So I looked to my own heart first. Even with teachers – when I meet someone who is a great teacher I look at my heart to see if the teacher is reflected there. Maybe that’s lacking, a lack on my part, but it’s the way that I move most surely.

Do you find a difference in the response of male and female students to you or to Buddhist teachings generally — is there a different approach to Buddhist practice, that women are more inclined to do retreats, that kind of thing?

Generally speaking, women are more inclined to trust you first; women are more inclined to trust themselves, to experience. Men are more inclined to want to know whether it’s good before they do it; men want to know what they’ll get from it before they do it, and men have a value kind of structure more often. Whereas women are inclined to shop, men want to buy.

There are certain things I like to know very much when I’m working with someone, and I will know them, and I will point them out, and I will be involved, and I will be right in there. And then there are whole other areas where I just won’t bother looking, because I don’t want to know about it. And I think for women there’s more trust of that process, of when you get involved or when you don’t; and for men there’s more of a sense of it being a challenge, or as if there were some sort of confrontation that they do battle about. There’s a little less graciousness in accepting that. Again, these are all general statements. So you have to work a little harder, in some ways, with men.

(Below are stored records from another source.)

Sn -10.595 -4.569 -4.581
As -4.541 1.452 -4.57
As -13.388 -1.422 -4.511
As -7.346 -1.386 -4.538
As -10.525 1.421 -4.54
In -5.948 -2.957 -2.98
In -14.939 0.011 -2.967
In -8.959 -0.003 -2.998
In -3.015 -0.004 -3.034
In -11.934 3.008 -3.029
In -11.975 -2.947 -2.88
As -13.313 1.433 -1.469
As -10.526 4.582 -1.457
As -10.496 -1.39 -1.392
As -4.528 -1.419 -1.427
As -7.405 1.436 -1.447
In -8.942 -2.963 0.011
Al -11.918 0.031 0.008
Al -5.975 0.002 -0.016
In -8.966 2.994 -0.026
As -13.35 -1.437 1.401
As -7.384 -1.415 1.44
As -4.532 1.405 1.404
As -10.51 1.456 1.441
As -7.41 4.529 1.415
In -5.982 2.934 2.939
In -11.932 -2.984 2.986
In -5.966 -2.974 3.006
In -8.958 0.004 2.983
In -2.99 -0.007 2.987
In -14.776 -0.008 3.061
As -7.456 -4.544 4.483
As -10.507 -1.428 4.548
As -7.398 1.413 4.542
As -4.573 4.493 4.481
As -13.307 1.469 4.598
Al -6.099 5.858 5.847
In -8.945 -2.986 5.981
Al -11.925 -0.014 6.001
In -8.995 2.933 5.964
As -10.53 1.423 7.431
As -7.468 4.495 7.383

A periodic cell (Al6As23In18Sn, charge +3, net moment 2 μB), relaxed in HSE06:
48
Lattice="-5.9727 -5.9727 5.9727 -5.9727 5.9727 5.9727 -5.9727 0 -11.9455" pbc="T T T"
As -7.443 1.396 -7.371
In -8.657 -2.789 -6.138
Al -11.945 0.01 -5.958
Al -5.929 0.064 -5.944
In -9.001 2.954 -5.939
Sn -10.948 -4.211 -4.995
As -7.315 -1.368 -4.489
As -10.497 1.384 -4.532
As -4.517 1.474 -4.535
In -8.935 0.017 -2.971
In -3.023 -0.039 -3.026
In -11.9 2.956 -3.036
In -12.117 -2.782 -2.719
As -13.315 1.396 -1.466
As -10.454 -1.375 -1.361
As -4.523 -1.423 -1.409
As -7.397 1.451 -1.436
As -10.564 4.556 -1.442
In -8.932 -2.971 0.046
Al -5.988 -0.008 -0.02
Al -11.89 0.06 0.047
In -8.946 2.989 0.003
As -13.371 -1.427 1.372
As -7.384 -1.419 1.441
As -4.565 1.393 1.424
As -7.395 4.543 1.433
As -10.467 1.448 1.464
In -5.96 -3.007 2.93
In -6.001 2.932 2.947
In -11.937 -2.981 2.991
In -8.933 -0.014 3.008
In -3.009 0.007 2.972
In -11.871 2.996 2.99
In -14.612 -0.25 3.289
As -7.418 -4.508 4.526
As -10.511 -1.43 4.537
As -4.52 4.474 4.49
As -4.579 -1.47 4.56
As -7.391 1.419 4.555
As -13.297 1.502 4.606
Al -6.268 5.635 5.685
In -9.027 -3.013 5.981
Al -11.914 -0.025 5.997
In -8.986 2.936 5.953
As -7.42 -1.452 7.371
As -10.502 1.405 7.405
As -7.459 4.479 7.442
In -8.972 0.012 8.964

But it’s also true that if you give women a meditation to do, they’ll do it, but they often tend not to think about it, and you have to push them, and you have to push them into utilising their intellect, articulating and looking for detail, and just taking it that one little step further and bringing the conceptual mind in — in a way that doesn’t block the experience, but that will give the experience more ground to work with. Whereas, for men, they will conceptualise all over the place but they tend not to feel their bodies, they tend not to take their bodies with them; so sometimes their concepts don’t have good foundations on which to rest.

Again, these are very general statements; and I certainly don’t think that they apply right across the board at all. But I think often men are more inclined to think that there’s a challenge if I say something to them in the way of a teacher speaking to a student, whereas women are more inclined to actually take it and think about it and then come back with a response.

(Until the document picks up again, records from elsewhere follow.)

Relaxed structures from a DFT study of a Si vacancy near the interface of SiO2 on the polar faces of 4H-SiC

They can include metastable forms and reference structures, such as a clean host or a free molecule. Learned potentials proposed many of the starting structures, and made any amorphous part.

A periodic cell (C91H8O63Si119, charge -1, net moment 1 μB), relaxed in r2SCAN:
281
Lattice="11.0972 0 0 -0.4268 11.089 0 -0.8096 0.6209 25.9901" pbc="T T T"
C 4.081 4.582 0.431
C 0.919 5.245 0.585
C 4.917 1.596 0.654
C 6.145 6.837 0.71
C 3.145 7.528 0.678
C 8.262 9.012 0.718
C 10.833 0.098 0.769
C 7.92 1.022 0.76
C 1.874 2.355 0.752
C 9.966 3.033 0.764
C 9.16 6.047 0.81
C 0.173 8.265 0.809
C 2.301 10.504 0.785
C 6.976 3.898 0.861
C 5.272 9.735 0.865
Si 2.683 5.663 1.121
Si 3.616 2.897 1.229
Si 0.579 3.569 1.339
Si 7.006 10.295 1.294
Si 1.453 0.637 1.382
Si 6.559 2.167 1.379
Si 8.706 4.308 1.402
Si 5.665 5.153 1.359
Si -0.221 6.544 1.401
Si 7.842 7.304 1.363
Si 4.84 7.981 1.415
Si 1.894 8.74 1.38
Si 9.979 9.482 1.384
Si 4.015 11.002 1.384
Si 9.609 1.355 1.492
C 3.596 2.993 3.15
C 0.594 3.648 3.214
C 7.889 7.332 3.243
C 7.028 10.323 3.209
C 1.475 0.658 3.261
C 9.6 1.404 3.33
C 6.555 2.193 3.263
C 8.701 4.364 3.271
C 5.616 5.292 3.31
C -0.235 6.555 3.267
C 4.893 7.886 3.337
C 1.926 8.69 3.265
C 10.011 9.523 3.265
C 4.024 11.01 3.263
Si 2.291 4.458 3.638
Si 6.153 0.446 3.873
Si 3.178 1.227 3.853
Si 0.229 1.928 3.902
Si 8.281 2.644 3.893
Si 5.256 3.471 3.867
Si 10.422 4.847 3.876
Si 7.428 5.626 3.871
Si 9.603 7.802 3.88
Si 6.608 8.567 3.858
Si 3.61 9.23 3.901
Si 0.644 9.99 3.887
Si 8.737 10.763 3.9
C 4.845 6.474 4.024
Si 1.501 6.901 3.955
C 4.551 6.391 5.571
C 2.362 4.164 5.693
C 6.176 0.433 5.766
C 3.192 1.199 5.759
C 0.217 1.924 5.783
C 8.303 2.647 5.777
C 5.318 3.406 5.761
C 10.454 4.868 5.764
C 7.469 5.614 5.758
C 1.479 7.11 5.822
C 9.599 7.822 5.772
C 6.62 8.593 5.752
C 3.613 9.313 5.787
C 0.635 10.047 5.782
C 8.742 10.777 5.784
Si 0.679 3.663 6.349
Si 5.755 5.136 6.348
Si 2.797 5.867 6.308
Si 1.492 0.694 6.393
Si 9.598 1.42 6.38
Si 6.589 2.159 6.378
Si 3.603 2.935 6.365
Si 8.748 4.377 6.372
Si -0.211 6.594 6.392
Si 7.884 7.346 6.371
Si 4.915 8.09 6.362
Si 1.909 8.818 6.415
Si 10.025 9.547 6.398
Si 7.033 10.304 6.399
Si 4.039 11.047 6.388
C 0.663 3.653 8.249
C 5.739 5.139 8.24
C 1.492 0.693 8.293
C 9.594 1.415 8.26
C 6.594 2.148 8.266
C 3.626 2.909 8.285
C 8.746 4.377 8.256
C 2.802 5.871 8.251
C -0.205 6.598 8.268
C 7.88 7.352 8.251
C 4.904 8.079 8.265
C 1.921 8.823 8.304
C 10.026 9.555 8.289
C 7.03 10.303 8.295
C 4.045 11.043 8.293
Si 10.061 3.131 8.848
Si 7.006 3.88 8.836
Si 9.176 6.13 8.841
Si 7.89 0.942 8.917
Si 4.892 1.676 8.936
Si 1.924 2.426 8.918
Si 4.049 4.631 8.909
Si 1.083 5.369 8.891
Si 6.18 6.852 8.891
Si 3.206 7.585 8.912
Si 0.211 8.319 8.91
Si 8.312 9.067 8.909
Si 5.322 9.806 8.919
Si 2.344 10.547 8.924
Si -0.649 11.288 8.909
C 10.066 3.116 10.717
C 6.997 3.869 10.693
C 9.174 6.137 10.692
C 7.892 0.943 10.834
C 1.921 2.428 10.834
C 4.053 4.629 10.828
C 1.073 5.364 10.817
C 6.18 6.849 10.795
C 3.208 7.587 10.828
C 0.206 8.315 10.804
C 8.309 9.065 10.809
C 5.322 9.803 10.832
C 2.339 10.546 10.816
C -0.654 11.293 10.808
C 4.893 1.669 10.874
Si 8.745 4.372 11.112
Si 1.485 0.697 11.418
Si 5.783 5.111 11.396
Si -0.241 6.578 11.401
Si 7.895 7.317 11.399
Si 1.911 8.818 11.425
Si 10.027 9.562 11.407
Si 7.033 10.299 11.448
Si 9.602 1.446 11.458
Si 6.618 2.183 11.455
Si 3.614 2.92 11.501
Si 0.62 3.642 11.456
Si 2.78 5.863 11.458
Si 4.914 8.078 11.47
Si 4.034 11.018 11.485
C 8.75 4.352 12.839
C 1.488 0.695 13.28
C 5.827 5.096 13.283
C -0.271 6.549 13.309
C 7.913 7.287 13.3
C 1.891 8.813 13.305
C 10.028 9.575 13.281
C 7.032 10.296 13.342
C 9.596 1.468 13.446
C 6.631 2.192 13.396
C 0.577 3.642 13.419
C 2.796 5.875 13.37
C 4.931 8.07 13.42
C 4.03 10.996 13.412
C 3.595 2.936 13.472
Si 7.648 5.454 13.812
Si 8.367 2.894 13.896
Si 10.208 4.808 13.863
Si 4.566 6.313 13.936
Si 1.433 7.088 13.906
Si 9.61 7.83 13.86
Si 0.63 10.061 13.898
Si 8.741 10.793 13.946
Si 6.179 0.443 13.974
Si 3.174 1.163 13.975
Si 0.238 1.891 14.007
Si 5.358 3.427 13.973
Si 2.259 4.21 14.048
Si 6.674 8.542 13.977
Si 3.568 9.231 14.043
C 8.732 4.423 15.164
H 1.273 7.162 15.354
O 9.552 7.96 15.494
O 0.683 10.225 15.548
O 6.059 0.445 15.592
O 2.968 1.042 15.611
O 5.517 3.633 15.61
O 4.798 6.173 15.57
O 7 8.577 15.614
O 8.745 10.532 15.582
O 0.439 1.674 15.673
O 2.005 4.488 15.669
O 3.337 8.953 15.665
Si 8.499 9.019 16.146
Si 1.542 0.558 16.238
H 8.713 4.464 16.251
Si 5.191 4.921 16.535
H 10.393 1.742 17.107
Si 2.404 5.135 17.108
O 2.445 6.752 17.11
Si 3.086 8.247 17.119
Si 6.222 0.744 17.156
O 7.442 1.786 17.328
O 3.886 4.575 17.425
O 6.281 5.283 17.669
O 8.767 8.956 17.715
O 4.883 1.435 17.771
O 4.55 8.171 17.79
O 1.228 11.504 17.841
O 6.094 10.397 17.862
O 10.006 1.51 17.964
O 2.099 9.107 18.075
O 1.498 4.574 18.326
Si 8.6 2.14 18.4
O 8.724 3.762 18.531
Si 5.588 9.061 18.636
O 8.955 6.469 18.705
Si 8.4 7.978 18.946
O 6.787 8.06 19.049
Si 1.482 10.322 18.953
Si 4.557 2.206 19.165
O 2.996 2.603 19.286
Si 5.888 5.031 19.264
O 5.498 3.473 19.415
Si 8.707 5.066 19.496
Si 1.877 3.7 19.655
H 4.835 5.922 19.741
O 0.071 10.004 19.663
O 8.148 1.431 19.785
O 4.855 9.556 19.971
O 7.232 5.225 20.146
O 0.524 2.982 20.185
O 2.509 10.664 20.179
O 4.963 1.161 20.321
O 9.059 8.57 20.282
O 9.806 4.852 20.652
Si 4.062 10.754 20.687
Si -0.998 9.674 20.835
O 2.417 4.658 20.871
Si 8.662 1.143 21.289
Si -0.513 3.579 21.297
O 9.252 10.968 21.311
O 9.521 2.453 21.72
O 1.002 6.67 21.781
O -0.231 9.009 22.095
O 7.347 0.897 22.219
Si 1.643 5.234 22.189
O 4.531 10.624 22.229
O 0.416 4.18 22.498
Si 0.138 7.602 22.789
Si 5.617 11.494 23.086
O 9.857 6.799 23.157
O 2.559 5.497 23.487
O 5.198 1.541 23.813
O 8.699 4.428 24.057
O 1.079 7.848 24.091
O 4.093 3.647 24.173
O 9.683 2.007 24.317
O 5.115 5.956 24.285
O 3.885 8.103 24.292
O 6.634 8.247 24.286
O 8.69 10.354 24.344
O 6.144 10.649 24.341
O -0.022 11.244 24.347
O 2.625 1.51 24.381
Si 9.468 5.849 24.413
O 2.331 10.031 24.363
Si 3.714 5.134 24.58
Si 4.065 2.167 24.758
Si 5.297 7.478 24.835
Si 2.394 8.476 24.819
Si 7.296 9.654 24.861
Si 1.48 11.262 24.933
Si 9.605 11.616 24.901
Si 8.716 3.108 25.039
O -0.21 5.583 25.16
O 7.36 2.141 25.343
O 8.471 6.737 25.341
H 0.992 2.976 25.646
H -0.635 8.864 25.703
H 6.155 4.555 25.755
H 4.416 10.306 25.761

A periodic cell (C91H8O63Si119), relaxed in r2SCAN:
281
Lattice="11.0972 0 0 -0.4268 11.089 0 -0.8096 0.6209 25.9901" pbc="T T T"
C 4.061 4.575 0.445
C 4.916 1.585 0.643
C 0.901 5.239 0.6
C 1.863 2.349 0.743
C 6.134 6.835 0.719
C 3.129 7.516 0.701
C 8.252 9.01 0.716
C 10.825 0.095 0.765
C 7.909 1.019 0.758
C 9.95 3.028 0.766
C 9.152 6.048 0.811
C 0.166 8.267 0.807
C 2.296 10.508 0.777
C 6.958 3.902 0.87
C 5.262 9.724 0.868
Si 2.664 5.658 1.11
Si 3.614 2.87 1.208
Si 0.558 3.551 1.333
Si 6.997 10.291 1.29
Si 1.442 0.632 1.375
Si 6.552 2.165 1.377
Si 8.693 4.309 1.398
Si 5.646 5.159 1.367
Si -0.231 6.547 1.396
Si 7.834 7.305 1.36
Si 4.834 7.974 1.426
Si 1.883 8.757 1.368
Si 9.969 9.482 1.379
Si 4.011 10.998 1.377
Si 9.597 1.347 1.489
C 3.608 2.947 3.133
C 0.584 3.624 3.213
C 7.888 7.329 3.243
C 7.02 10.32 3.207
C 1.469 0.662 3.255
C 9.59 1.398 3.327
C 6.553 2.197 3.262
C 8.694 4.371 3.268
C 5.553 5.304 3.321
C -0.198 6.551 3.266
C 1.928 8.744 3.253
C 10.009 9.521 3.261
C 4.029 11.01 3.258
C 4.877 7.877 3.355
Si 2.317 4.303 3.621
Si 6.155 0.45 3.876
Si 3.177 1.198 3.854
Si 0.214 1.911 3.904
Si 8.279 2.645 3.894
Si 5.258 3.466 3.875
Si 10.424 4.845 3.876
Si 7.417 5.632 3.879
Si 1.509 7.028 3.93
Si 9.607 7.803 3.885
Si 6.611 8.569 3.868
Si 3.619 9.253 3.909
Si 0.633 10.011 3.889
Si 8.729 10.758 3.902
C 4.783 6.485 4.05
C 4.566 6.405 5.579
C 2.366 4.183 5.651
C 6.179 0.437 5.765
C 3.192 1.202 5.755
C 0.218 1.925 5.78
C 8.305 2.649 5.774
C 5.32 3.407 5.759
C 10.455 4.869 5.756
C 7.469 5.616 5.757
C 1.504 7.109 5.79
C 9.606 7.821 5.769
C 6.625 8.597 5.754
C 3.619 9.323 5.787
C 0.638 10.048 5.779
C 8.744 10.777 5.782
Si 0.673 3.666 6.341
Si 2.811 5.873 6.32
Si 1.493 0.695 6.399
Si 9.598 1.421 6.384
Si 6.594 2.159 6.383
Si 3.611 2.935 6.361
Si 8.748 4.377 6.374
Si 5.761 5.136 6.357
Si -0.204 6.591 6.383
Si 7.888 7.348 6.377
Si 4.921 8.104 6.374
Si 1.92 8.828 6.416
Si 10.027 9.549 6.402
Si 7.037 10.308 6.405
Si 4.044 11.055 6.397
C 0.671 3.655 8.235
C 5.742 5.142 8.239
C 2.804 5.871 8.243
C 7.885 7.355 8.249
C 1.494 0.694 8.291
C 9.597 1.416 8.258
C 6.596 2.152 8.264
C 3.624 2.915 8.272
C 8.751 4.38 8.25
C -0.195 6.601 8.254
C 4.908 8.084 8.266
C 1.925 8.823 8.297
C 10.029 9.556 8.286
C 7.033 10.306 8.295
C 4.048 11.047 8.292
Si 10.065 3.133 8.845
Si 7.01 3.883 8.838
Si 9.182 6.133 8.838
Si 7.893 0.945 8.921
Si 4.895 1.681 8.937
Si 1.927 2.428 8.918
Si 4.053 4.632 8.912
Si 1.085 5.37 8.892
Si 6.185 6.855 8.895
Si 3.211 7.588 8.915
Si 0.215 8.322 8.911
Si 8.315 9.07 8.913
Si 5.326 9.811 8.925
Si 2.347 10.55 8.925
Si -0.647 11.29 8.912
C 10.072 3.118 10.71
C 7.002 3.872 10.691
C 9.18 6.14 10.685
C 7.896 0.946 10.832
C 1.924 2.431 10.828
C 4.056 4.631 10.823
C 1.076 5.365 10.811
C 6.184 6.851 10.792
C 3.211 7.588 10.823
C 0.21 8.317 10.799
C 8.313 9.067 10.807
C 5.326 9.806 10.831
C 2.342 10.547 10.812
C -0.651 11.296 10.805
C 4.895 1.674 10.869
Si 8.751 4.374 11.111
Si 1.488 0.698 11.418
Si 5.788 5.114 11.398
Si -0.237 6.58 11.402
Si 7.9 7.32 11.4
Si 1.914 8.82 11.426
Si 10.03 9.564 11.408
Si 9.606 1.448 11.46
Si 6.621 2.186 11.457
Si 3.617 2.923 11.503
Si 0.624 3.644 11.457
Si 2.784 5.864 11.459
Si 4.918 8.081 11.472
Si 7.037 10.302 11.451
Si 4.037 11.021 11.486
C 8.755 4.354 12.835
C 1.492 0.697 13.276
C 5.831 5.098 13.28
C -0.267 6.55 13.306
C 7.918 7.289 13.296
C 1.895 8.814 13.302
C 10.033 9.577 13.278
C 7.037 10.298 13.341
C 9.601 1.471 13.442
C 6.635 2.194 13.392
C 0.581 3.644 13.414
C 2.8 5.877 13.367
C 4.935 8.072 13.417
C 4.034 10.999 13.409
C 3.598 2.938 13.468
Si 7.653 5.455 13.811
Si 8.371 2.896 13.895
Si 10.212 4.81 13.862
Si 4.57 6.315 13.936
Si 1.438 7.09 13.906
Si 9.614 7.832 13.86
Si 0.634 10.063 13.897
Si 8.745 10.795 13.946
Si 6.182 0.445 13.975
Si 3.178 1.165 13.975
Si 0.242 1.893 14.006
Si 5.362 3.429 13.973
Si 2.263 4.212 14.048
Si 6.679 8.544 13.977
Si 3.572 9.232 14.044
C 8.736 4.425 15.161
H 1.276 7.164 15.353
O 9.557 7.962 15.491
O 0.687 10.228 15.544
O 6.059 0.446 15.59
O 2.971 1.044 15.608
O 5.522 3.634 15.606
O 4.802 6.173 15.567
O 7.005 8.578 15.611
O 8.75 10.534 15.58
O 0.444 1.676 15.669
O 2.006 4.49 15.666
O 3.34 8.951 15.661
Si 8.504 9.021 16.147
Si 1.545 0.56 16.238
H 8.716 4.465 16.247
Si 5.194 4.921 16.535
H 10.399 1.745 17.11
Si 2.406 5.134 17.107
O 2.448 6.751 17.106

Tsultrim Allione mentions, in her book Women of Wisdom, that because in Tibetan Buddhism the female principle is associated with prajna, wisdom, and the male with upaya or skill and means, she thinks it might be a good idea for women and men to focus on developing the other enlightened aspect — for women, in order to compensate for our natural inclination, to focus more on developing upaya.

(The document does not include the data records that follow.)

Relaxed structures: TaMoSe4

Biaxial strain was applied to a sheet of TaMoSe4 in its plane. Positive strain is tensile. Only the atoms relaxed in the strained cells.

A sheet of TaMoSe4, -2.4% biaxial strain in its plane, relaxed in PBEsol (GPAW):
6
Lattice="5.6727 0 0 0 3.2718 0 0 0 16.363" pbc="T T F"
Se 3.807 0 6.493
Se 0.92 1.636 6.472
Mo 0.032 0 8.181
Ta 2.805 1.636 8.181
Se 3.807 0 9.869
Se 0.92 1.636 9.89

A sheet of TaMoSe4, -1.2% biaxial strain in its plane, relaxed in PBEsol (GPAW):
6
Lattice="5.7424 0 0 0 3.312 0 0 0 16.363" pbc="T T F"
Se 3.854 0 6.508
Se 0.931 1.656 6.494
Mo 0.024 0 8.181
Ta 2.849 1.656 8.181
Se 3.854 0 9.855
Se 0.931 1.656 9.868

A sheet of TaMoSe4, +1.2% biaxial strain in its plane, relaxed in PBEsol (GPAW):
6
Lattice="5.8819 0 0 0 3.3925 0 0 0 16.363" pbc="T T F"
Se 3.943 0 6.524
Se 0.955 1.696 6.547
Mo 5.875 0 8.181
Ta 2.954 1.696 8.181
Se 3.943 0 9.839
Se 0.955 1.696 9.815

A sheet of TaMoSe4, +2.4% biaxial strain in its plane, relaxed in PBEsol (GPAW):
6
Lattice="5.9517 0 0 0 3.4327 0 0 0 16.363" pbc="T T F"
Se 3.991 0 6.537
Se 0.966 1.716 6.564
Mo 5.943 0 8.181
Ta 2.991 1.716 8.181
Se 3.991 0 9.825
Se 0.966 1.716 9.799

I agree. That’s what I mean about articulating. That’s exactly what I was referring to, that women can be in a being state really easily, which is a wisdom state — but how to name it specifically? And many women feel very edgy about being namers: exactly how many in-breaths and how many little jolts [in the breathing], how many curls were there in the headdress of the Tara that you saw above your head? Just that kind of specific paying attention to detail — women tend to feel it might diminish the state of being.

Is there a particular yidam, meditational deity, you think women could especially learn from?

No, I don’t, although I must say that I like the principle of doing a male figure, and then a female figure, and then doing a yab-yum [male-female couple] … whether you’re male or female. I like that principle of: when you work on one, then work on the other. And if you find yourself arguing, enjoy the argument, but don’t let the argument change the detail of what you’re working with. If you find that you’re doing Chenrezig [the Buddha of Compassion] and you say to yourself [Cecilie speaks gruffly] “why should Chenrezig be male,” leave that as an open question but keep Chenrezig as a male.

Do you think there’s any place, ever, for changing that? Do you think that tantric figures in the West could ever be other than what they are according to Tibetan iconographic tradition?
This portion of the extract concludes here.